AMD's proposals for more tightly integrated HBM have a stated desire to stay at 85C or below. Above 85C, the DRAM must begin to increase its refresh rate to compensate for the capacitors in the arrays leaking charge more readily. Some of AMD's TOP-PIM research proposed a curve of doubling the refresh rate for every 10C above the threshold.
It would start to impact the availability of the DRAM rather significantly, and harm perf/W.
The more recent spec for HBM that includes what is labelled HBM2 leaves a fair amount up to the device vendor, although a temperature-compensating refresh mode is present. I think HBM originally couldn't readily measure past 90-95C, but it seems like the latest thermal readouts can max out at ~125C, although that sounds like it's in the realm of shutting down due to the GPU's not being that tolerant and because HBM2 has an emergency shut-down sensor that would take things down at some point.
Anybody noticed the absence of any form of comments from
@sebbbi on the matter? Usually he has at least some preliminary thoughts. I mean he has the Vega FE now, he is the better equipped guy to make at least some educated guesses? Are his hands tied with an NDA? Even Rys had had to make some comments and he is working for RTG!
Rys gave him the card, and as the legend goes it was done over a beer.
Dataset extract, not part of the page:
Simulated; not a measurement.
{"title": "On fluorinated bixbyite In₂O₃(111), with 3.4 F per nm², one In atom takes 3 HCOO in exchange for the surface's halide", "sort": "ligand exchange", "process": "A model of a step in thermal atomic layer etching. Materials and reagents are varied systematically, so this pair needn't be a known or workable etch.", "surface": "fluorinated bixbyite In₂O₃(111), with 3.4 F per nm². The reacting atom is one of the top In atoms, chosen for its bonds to F. It starts with 3 O and 3 F as neighbours, of which no F is terminal.", "notation": "Each energy is that of its equation's right side less the left, so it's negative where energy is released. What isn't in square brackets is a gas.", "series": [{"series": "On fluorides and fluorinated surfaces, a metal atom takes 3 HCOO in exchange for the surface's halide", "what_changes": "the surface", "here": "fluorinated bixbyite In₂O₃(111), with 3.4 F per nm²"}, {"series": "On fluorinated bixbyite In₂O₃(111), with 3.4 F per nm², one In atom takes 3 of an anionic ligand in exchange for the surface's halide", "what_changes": "the ligand", "here": "HCOO"}, {"series": "On fluorinated bixbyite In₂O₃(111), with 3.4 F per nm², one In atom takes one HCOO after another", "what_changes": "their number", "here": 3}, {"series": "On fluorides and fluorinated surfaces, a metal atom takes as many HCOO as its valence", "what_changes": "the surface", "here": "fluorinated bixbyite In₂O₃(111), with 3.4 F per nm²"}], "method": {"slab": "The slab was cut from the bulk crystal, with 3 trilayers, of which the lowest is held. Some of the top layer's O were each exchanged for two F, at places that were sought with the learned potential PET-MAD and ranked in r²SCAN+rVV10. Its back has the same ending, which is held too. For this record DFT relaxed all but the 43 held atoms of the slab's 126 (In₄₈O₆₆F₁₂), in a periodic cell of 14.32 by 14.32 Å at 120° (1.78 nm²) that is 27.5 Å high.", "dft": "Plane-wave PAW DFT in our DFT code, with a cutoff of 570 eV (around which the plane waves fade out), a 2×2 mesh of k-points shifted from Γ by 0.5 and 0.5 of a step, Gaussian smearing of 0.02 eV and a dipole correction. Each gas is one molecule in a box, at the same cutoff. Structures were converged on r²SCAN+rVV10's own forces, to 0.03 eV/Å unless a doubt says otherwise, by our optimiser, in which a learned potential only chooses the next point. Each energy is then a single point with a search for lower electronic states, magnetic ones included. The values in HSE06-D3(BJ), rev-vdW-DF2, RPBE and ωB97M-V are such single points on r²SCAN+rVV10's structures, and not those methods' own minima or saddles. RPBE has no dispersion term, so can put a state that dispersion binds, as it does a large adsorbed molecule, far too high.", "search": "Each changed surface was searched with the potential PET-MAD-S 1.6, learned from r²SCAN without spin, with D3(BJ) added, in 432 to 576 relaxations from random starts, short hot dynamics, ligands placed anew and hops of anions. Only forms in which every ligand is whole and bonded to the reacting atom, and no other metal atom has moved by over 1.6 Å, were counted. Those counts include a deeper search, from new starts and with more moves of anions, for the surface with 2 HCOO on its In atom and 2 F fewer, the surface with 3 HCOO on its In atom and 3 F fewer and the surface without its In atom and 3 F. The vacancy was also searched without the limit on moves, which gained 0.1 eV at most. Molecules' shapes and spins were searched with the learned potential OrbMol-v2. DFT relaxed the lowest one or few of each, and its own lowest is given. A lower form may exist."}, "known_errors": ["This sort missed our check against the temperatures at which chlorosilanes and TiCl₄ begin to etch fluoride powders, which tests only an order. Over 17 cases, the energy of an atom's whole removal from one flat face in r²SCAN+rVV10 put 28 of 38 like pairs (74%) in the measured order, where the mark was 75% and chance gives 50%. Those cases rest on seven slabs, and no other ligand or sort of surface was tested.", "A search with twice the effort and another seed led DFT to a form of one of the changed surfaces over 0.1 eV lower in 11 of 46 repeated cases (by up to 1.33 eV). Those repeats were made without any deeper search. On halides, slabs with 1.5 to 2.1 times the atoms changed 12 cases' energies by 0.076 eV on average (2.1% of their mean size), and by at most 0.22. VASP, on the same structures and where it found the same total moments, changed 26 cases' energies by 0.035 eV on average (1.3% of their mean size), and by at most 0.18. A finer k-mesh changed 24 cases' energies by 0.007 eV on average (0.2% of their mean size), and by at most 0.08.", "With two or more ligands on the atom, one search alone can miss a far lower form. On matching slabs of Hf and Zr compounds, its summed uptakes agreed within about 0.2 eV for one ligand, but with more they differed by 0.6 to 1.5 eV in 10 of 38 pairs. With a deeper search on both, 10 of 64 pairs still differed by 0.5 to 3.0 eV.", "Molecules and crystals passed our check of the changes between like cases, against measured or tabulated enthalpies, which include the vibrations that these energies lack. r²SCAN+rVV10's mean errors, with their shares of the enthalpies' mean size, were 0.17 eV (5%) for 19 sublimations of halides, 0.10 eV (9%) for 13 gaseous dimers and adducts, 0.31 eV (33%) for 9 gas reactions that each exchange two to four F for Cl (half of it from InF₃ alone) and 0.33 eV (35%) for 4 reactions that form gaseous acetylacetonates. In the first two groups its values mostly lie above the enthalpies. On r²SCAN+rVV10's structures the four shares were 4, 8, 50 and 52% in HSE06-D3(BJ); 11, 10, 39 and 46% in rev-vdW-DF2; 43, 42, 41 and 53% in RPBE; 4, 5, 35 and 24% in ωB97M-V.", "Energies are electronic ones, extrapolated to no smearing, with no zero-point, thermal or entropy terms and no spin–orbit coupling. They hold for this slab and coverage, and the slab's size wasn't varied for this case.", "These are differences between minima. No barrier was calculated, nor any decomposition of the ligands, and each gas is the one written molecule, though some would condense or form larger ones."], "values": [{"quantity": "energy to take up the last ligand from its acid", "definition": "[the surface with 2 HCOO on its In atom and 2 F fewer] + HCOOH → [the surface with 3 HCOO on its In atom and 3 F fewer] + HF", "eV": {"r²SCAN+rVV10": 0.0, "HSE06-D3(BJ)": -0.04, "rev-vdW-DF2": 0.11, "RPBE": 0.59, "ωB97M-V": -0.06}, "agreement": "The 4 methods with dispersion disagree on the sign, and span 0.17 eV."}, {"quantity": "energy for the atom to leave with its ligands", "definition": "[the surface with 3 HCOO on its In atom and 3 F fewer] → [the surface without its In atom and 3 F] + In(HCOO)₃", "eV": {"r²SCAN+rVV10": 5.17, "HSE06-D3(BJ)": 4.99, "rev-vdW-DF2": 3.96, "RPBE": 1.38, "ωB97M-V": 5.47}, "agreement": "The 4 methods with dispersion agree on the sign, and span 1.51 eV, or 29% of r²SCAN+rVV10's value. RPBE, without dispersion, has the same sign as r²SCAN+rVV10."}, {"quantity": "energy for the atom to leave as its plain halide", "definition": "[the starting surface] → [the surface without its In atom and 3 F] + InF₃", "eV": {"r²SCAN+rVV10": 6.65, "HSE06-D3(BJ)": 6.17, "rev-vdW-DF2": 5.54, "RPBE": 3.88, "ωB97M-V": 6.68}, "agreement": "The 4 methods with dispersion agree on the sign, and span 1.14 eV, or 17% of r²SCAN+rVV10's value. RPBE, without dispersion, has the same sign as r²SCAN+rVV10."}, {"quantity": "energy of the whole removal from this site", "definition": "[the starting surface] + 3 HCOOH → [the surface without its In atom and 3 F] + In(HCOO)₃ + 3 HF", "eV": {"r²SCAN+rVV10": 5.12, "HSE06-D3(BJ)": 4.79, "rev-vdW-DF2": 4.25, "RPBE": 3.02, "ωB97M-V": 5.25}, "agreement": "The 4 methods with dispersion agree on the sign, and span 1.00 eV, or 20% of r²SCAN+rVV10's value. RPBE, without dispersion, has the same sign as r²SCAN+rVV10."}], "notes": ["In the search for the surface with 2 HCOO on its In atom and 2 F fewer, the learned potential met a form 1.07 eV below its own lowest, in which a ligand was no longer bonded to the reacting atom, and which DFT didn't calculate. That form was passed over, so the state may be metastable.", "In the search for the surface with 3 HCOO on its In atom and 3 F fewer, the learned potential met a form 1.60 eV below its own lowest, in which a ligand was no longer bonded to the reacting atom, and which DFT didn't calculate. That form was passed over, so the state may be metastable."], "states": {"about": "All of these are r²SCAN+rVV10's, unless a key names another method. An atom's number is its place in the cell, and a bonded neighbour is any atom within about 1.3 times the sum of the covalent radii. A slab's gap and edges are those of the whole thin slab at its k-points, surface states and underside included, so they aren't the material's own. Those points omit Γ, so they can overstate even the slab's gap, and serve only to compare states. Where a molecule has no bound empty level, its LUMO is a state of its box. The dipole is the whole cell's, and is positive where its positive end is on top. Numbers differ from state to state. Positions are those of the reacting atom, its ligands and their bonded neighbours, or of the atoms around a vacancy, with the vacuum along +z.", "each": [{"state": "the starting surface", "formula": "In₄₈O₆₆F₁₂", "bonded_neighbours_Å": {"In102": "O85 2.11, O86 2.11, O84 2.11, F122 2.22, F123 2.22, F121 2.22"}, "bonds_that_tie_it_to_the_surface_Å": {"In102": [2.11, 2.11, 2.11, 2.22, 2.22, 2.22]}, "bader_charges_e": {"In102": 2.03}, "gap_eV": {"r²SCAN+rVV10": 1.99, "HSE06-D3(BJ)": 2.96}, "band_edges_from_the_vacuum_eV": {"r²SCAN+rVV10": {"highest_filled": -7.25, "lowest_empty": -5.26}, "HSE06-D3(BJ)": {"highest_filled": -7.94, "lowest_empty": -4.98}}, "dipole_e_Å": 0.04, "positions_Å": "O84 15.99 0.97 12.30; O85 14.33 -1.93 12.30; O86 12.65 0.96 12.30; In102 14.32 0.00 13.16; F121 14.38 1.89 14.32; F122 12.66 -0.89 14.32; F123 15.92 -0.99 14.32"}, {"state": "the surface with 2 HCOO on its In atom and 2 F fewer", "formula": "In₄₈C₂H₂O₇₀F₁₀", "other_starts_relaxed_by_dft_lie_higher_by_eV": [0.1, 0.11, 0.24], "bonded_neighbours_Å": {"In102": "O84 2.09, O85 2.09, O86 2.10, O129 2.28, O127 2.30, F121 2.26"}, "bonds_that_tie_it_to_the_surface_Å": {"In102": [2.09, 2.09, 2.1, 2.26]}, "ligands'_bonds_to_metal_atoms_Å": ["HCOO: O125–In111 2.21, O127–In101 2.35, O127–In102 2.30", "HCOO: O129–In100 2.49, O129–In102 2.28, O131–In109 2.20"], "rise_from_its_starting_place_Å": -0.06, "bader_charges_e": {"In102": 1.98, "O125": -1.21, "O127": -1.31, "O129": -1.31, "O131": -1.21, "sum over the ligands": -1.4}, "gap_eV": {"r²SCAN+rVV10": 2.03, "HSE06-D3(BJ)": 2.99}, "dipole_e_Å": 0.42}, {"state": "the surface with 3 HCOO on its In atom and 3 F fewer", "formula": "In₄₈C₃H₃O₇₂F₉", "other_starts_relaxed_by_dft_lie_higher_by_eV": [0.2, 0.2, 0.2], "bonded_neighbours_Å": {"In102": "O84 2.09, O85 2.09, O86 2.09, O134 2.32, O128 2.32, O124 2.32"}, "bonds_that_tie_it_to_the_surface_Å": {"In102": [2.09, 2.09, 2.09]}, "ligands'_bonds_to_metal_atoms_Å": ["HCOO: O124–In99 2.39, O124–In102 2.32, O126–In110 2.21", "HCOO: O128–In100 2.39, O128–In102 2.32, O130–In109 2.21", "HCOO: O132–In111 2.21, O134–In101 2.39, O134–In102 2.32"], "rise_from_its_starting_place_Å": -0.09, "bader_charges_e": {"In102": 1.96, "O124": -1.31, "O126": -1.21, "O128": -1.31, "O130": -1.21, "O132": -1.21, "O134": -1.31, "sum over the ligands": -2.12}, "gap_eV": {"r²SCAN+rVV10": 2.05, "HSE06-D3(BJ)": 3.01}, "band_edges_from_the_vacuum_eV": {"r²SCAN+rVV10": {"highest_filled": -6.72, "lowest_empty": -4.67}, "HSE06-D3(BJ)": {"highest_filled": -7.41, "lowest_empty": -4.4}}, "dipole_e_Å": 0.55, "positions_Å": "O84 15.97 1.04 12.31; O85 14.40 -1.95 12.31; O86 12.60 0.90 12.31; In99 17.85 -0.01 13.09; In100 12.56 3.06 13.09; In101 12.55 -3.05 13.09; In102 14.32 0.00 13.07; In109 16.30 3.00 13.53; In110 15.93 -3.22 13.52; In111 10.73 0.22 13.53; O124 16.03 -0.35 14.60; C125 16.08 -1.13 15.62; O126 15.98 -2.36 15.56; H127 16.21 -0.66 16.60; O128 13.77 1.66 14.60; C129 14.42 2.08 15.62; O130 15.54 2.62 15.56; H131 13.95 1.96 16.60; O132 11.45 -0.26 15.56; C133 12.47 -0.95 15.62; O134 13.16 -1.31 14.60; H135 12.81 -1.30 16.60"}, {"state": "HCOOH", "formula": "CH₂O₂", "bonded_neighbours_Å": {"H1": "O2 0.97"}, "bader_charges_e": {"H1": 0.59, "O4": -1.21}}, {"state": "HF", "formula": "HF", "bonded_neighbours_Å": {"H1": "F2 0.92"}, "bader_charges_e": {"H1": 0.72, "F2": -0.72}}, {"state": "the surface without its In atom and 3 F", "formula": "In₄₇O₆₆F₉", "other_starts_relaxed_by_dft_lie_higher_by_eV":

He said further disclosures would be up to Rys.
I'm pretty sure agreements over a beer rank somewhere in the hierarchy of oath-swearing methods used in myth.
Sure, it could be broken, but "an hour of wolves, and shattered shields", etc.
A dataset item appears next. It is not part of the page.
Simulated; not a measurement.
{"series": "Guests between the atoms in HfO2 (P2_1/c)", "what_changes": "the guest", "about": "These values are gathered from the members' own records, and the series may have further members that aren't given here. A pair of members is compared in the methods that have both. The methods disagree on it if two put it in opposite orders, each by more than any stated margin, and it's otherwise too close to tell if one is within that margin. Signs are counted likewise. A percentage is null where the mean size is within the margin. Agreement between methods doesn't show that they're right.", "quantities": [{"quantity": "the donor level, at which it stops being positive, in eV below the conduction-band bottom", "methods_and_checks": ["Each member is one guest atom in a supercell at one k-point, corrected for the cell's size, and usually by a larger cell in r²SCAN, which in narrow gaps has four. With VASP its structures were searched for in PBEsol and relaxed in r²SCAN, with rVV10 where that is named. The hybrids HSE06 and DD-RSH-CAM, in our DFT code, start from those and from each other's, and r²SCAN's levels are set against HSE06's band edges, so the three aren't independent. Spin–orbit coupling is left out. Where an element has several sites, members may be on different ones. A value that isn't settled is left out, and the members' own records have further doubts. On 104 measured levels r²SCAN was 14% of the gap off on average, which passed our mark. It missed on 3d metals on a site and in Ge. On 105 measured levels HSE06 was 13% of the gap off on average, which passed our mark. It missed on 3d metals on a site, on interstitials and in Ge. On 98 measured levels DD-RSH-CAM was 16% of the gap off on average, which passed our mark. It missed on 3d metals on a site, on interstitials, in Ge, on single acceptors, on interstitial hydrogen and on 3d metals. The tests of the method as it's run here weren't blind: the calculation, and our rules for which values count, were refined after results on those cases had been seen, though nothing was fitted to them. In earlier blind tests against measurement, all three passed our mark on hydrogen and missed it on single donors, and r²SCAN passed it on 3d metals and missed it on single acceptors. A level in the gap is never negative, so the tally of signs says nothing here."], "members": [{"member": "H", "note": "It is (+1/−1) in each method.", "r²SCAN": 1.78, "HSE06": 1.63, "DD-RSH-CAM": 1.97}, {"member": "Li", "note": "It isn't settled in r²SCAN.", "HSE06": 0.25, "DD-RSH-CAM": 0.57}, {"member": "B", "note": "It is (+1/−1) in each method.", "r²SCAN": 0.97, "HSE06": 0.82, "DD-RSH-CAM": 1.12}, {"member": "C", "r²SCAN": 2.15, "HSE06": 2.0, "DD-RSH-CAM": 2.3}, {"member": "N", "r²SCAN": 3.35, "HSE06": 3.18, "DD-RSH-CAM": 3.61}, {"member": "F", "note": "It is (+1/−1) in each method.", "r²SCAN": 4.03, "HSE06": 3.88, "DD-RSH-CAM": 4.22}, {"member": "Na", "note": "It isn't settled in r²SCAN.", "HSE06": 0.26, "DD-RSH-CAM": 0.58}, {"member": "Mg", "note": "None is counted, though there may be one, in r²SCAN.", "HSE06": 0.52, "DD-RSH-CAM": 0.86}, {"member": "Al", "note": "None is counted, though there may be one, in r²SCAN. It isn't settled in HSE06 and DD-RSH-CAM."}, {"member": "Si", "note": "It is (+2/0) in each method.", "r²SCAN": 1.12, "HSE06": 1.04, "DD-RSH-CAM": 1.32}, {"member": "P", "note": "It is (+1/−1) in each method.", "r²SCAN": 1.61, "HSE06": 1.51, "DD-RSH-CAM": 1.84}, {"member": "Ar", "note": "It is (+2/0) in each method. Its charges are probably the host's.", "r²SCAN": 4.17, "HSE06": 4.06, "DD-RSH-CAM": 4.43}, {"member": "K", "note": "It isn't settled in r²SCAN.", "HSE06": 0.44, "DD-RSH-CAM": 0.74}, {"member": "Ti", "r²SCAN": 0.97, "HSE06": 0.73, "DD-RSH-CAM": 0.93}, {"member": "Cr", "note": "It has no larger supercell.", "r²SCAN": 0.79, "HSE06": 0.57, "DD-RSH-CAM": 0.76}, {"member": "Mn", "r²SCAN": 1.01, "HSE06": 0.73, "DD-RSH-CAM": 0.9}, {"member": "Fe", "r²SCAN": 1.41, "HSE06": 0.96, "DD-RSH-CAM": 1.01}, {"member": "Co", "note": "It has no larger supercell.", "r²SCAN": 1.49, "HSE06": 1.05, "DD-RSH-CAM": 0.93}, {"member": "Ni", "r²SCAN": 1.71, "HSE06": 1.14, "DD-RSH-CAM": 0.76}, {"member": "Cu", "note": "It is (+1/−1) in each method.", "r²SCAN": 0.99, "HSE06": 0.83, "DD-RSH-CAM": 1.09}, {"member": "As", "note": "It is (+1/−1) in each method.", "r²SCAN": 1.58, "HSE06": 1.51, "DD-RSH-CAM": 1.87}, {"member": "Mo", "r²SCAN": 1.41, "HSE06": 1.29, "DD-RSH-CAM": 1.56}, {"member": "Ru", "r²SCAN": 1.96, "HSE06": 1.83, "DD-RSH-CAM": 2.07}, {"member": "Pd", "r²SCAN": 2.63, "HSE06": 2.53, "DD-RSH-CAM": 2.71}, {"member": "Ag", "note": "It is (+1/−1) in each method.", "r²SCAN": 1.04, "HSE06": 0.89, "DD-RSH-CAM": 1.18}, {"member": "Ta", "r²SCAN": 1.16, "HSE06": 1.06, "DD-RSH-CAM": 1.36}, {"member": "W", "r²SCAN": 1.37, "HSE06": 1.24, "DD-RSH-CAM": 1.54}, {"member": "Au", "note": "It is (+1/−1) in each method.", "r²SCAN": 2.01, "HSE06": 1.83, "DD-RSH-CAM": 2.15}], "agreement": {"margin": 0.05, "all methods": {"on_each_member's_sign": {"agree": 27, "disagree": 0}, "on_each_pair's_order": {"agree": 302, "disagree": 27, "too_close_to_tell": 22}}, "DD-RSH-CAM against HSE06": {"on_each_member's_sign": {"agree": 27, "disagree": 0}, "on_each_pair's_order": {"agree": 318, "disagree": 17, "too_close_to_tell": 16}, "mean_difference": 0.244, "mean_absolute_difference_as_percent_of_the_mean_size": 20.1, "mean_absolute_difference_in_changes_between_members_as_percent_of_their_mean_size": 14.1}, "r²SCAN against HSE06": {"on_each_member's_sign": {"agree": 23, "disagree": 0}, "on_each_pair's_order": {"agree": 229, "disagree": 8, "too_close_to_tell": 16}, "mean_difference": 0.191, "mean_absolute_difference_as_percent_of_the_mean_size": 12.1, "mean_absolute_difference_in_changes_between_members_as_percent_of_their_mean_size": 12.4}}}, {"quantity": "the acceptor level, at which it turns negative, in eV above the valence-band top", "methods_and_checks": ["Each member is one guest atom in a supercell at one k-point, corrected for the cell's size, and usually by a larger cell in r²SCAN, which in narrow gaps has four. With VASP its structures were searched for in PBEsol and relaxed in r²SCAN, with rVV10 where that is named. The hybrids HSE06 and DD-RSH-CAM, in our DFT code, start from those and from each other's, and r²SCAN's levels are set against HSE06's band edges, so the three aren't independent. Spin–orbit coupling is left out. Where an element has several sites, members may be on different ones. A value that isn't settled is left out, and the members' own records have further doubts. On 104 measured levels r²SCAN was 14% of the gap off on average, which passed our mark. It missed on 3d metals on a site and in Ge. On 105 measured levels HSE06 was 13% of the gap off on average, which passed our mark. It missed on 3d metals on a site, on interstitials and in Ge. On 98 measured levels DD-RSH-CAM was 16% of the gap off on average, which passed our mark. It missed on 3d metals on a site, on interstitials, in Ge, on single acceptors, on interstitial hydrogen and on 3d metals. The tests of the method as it's run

- HBM2 temps are the real limiter for FE when stock... Once they hit 90C, the card throttles. And they hit 90C pretty easily. Have to keep GPU temps below 80 to keep it from running away... I hope there is some voltage control or power management that can deal with this in the future. Doesn't look like GN bothered to check how it's doing with their modded card.
The HBM2 is trying to dissipate heat when it is right next to a 220W+ source, and its main thermal contact is the copper base that is being heated by said GPU perhaps a mm away.
It would be natural even without it's own power dissipation that it would rise to the ambient temperature, which the GPU would under load be raising to 80-90. There may be a limit to what it can do, since the big controlling factor is how heavily the GPU is using memory.
We could possibly consider this an additional secondary weakness of AMD's choice to use HBM, particularly with GPUs that are so much less efficient.
8-hi stacks may make things warmer for some of the layers versus what a 4-hi could do, but I've wondered before if there were something that could be done to give the stacks a contact with less direct influence from the GPU without making the hop to a closed loop cooler.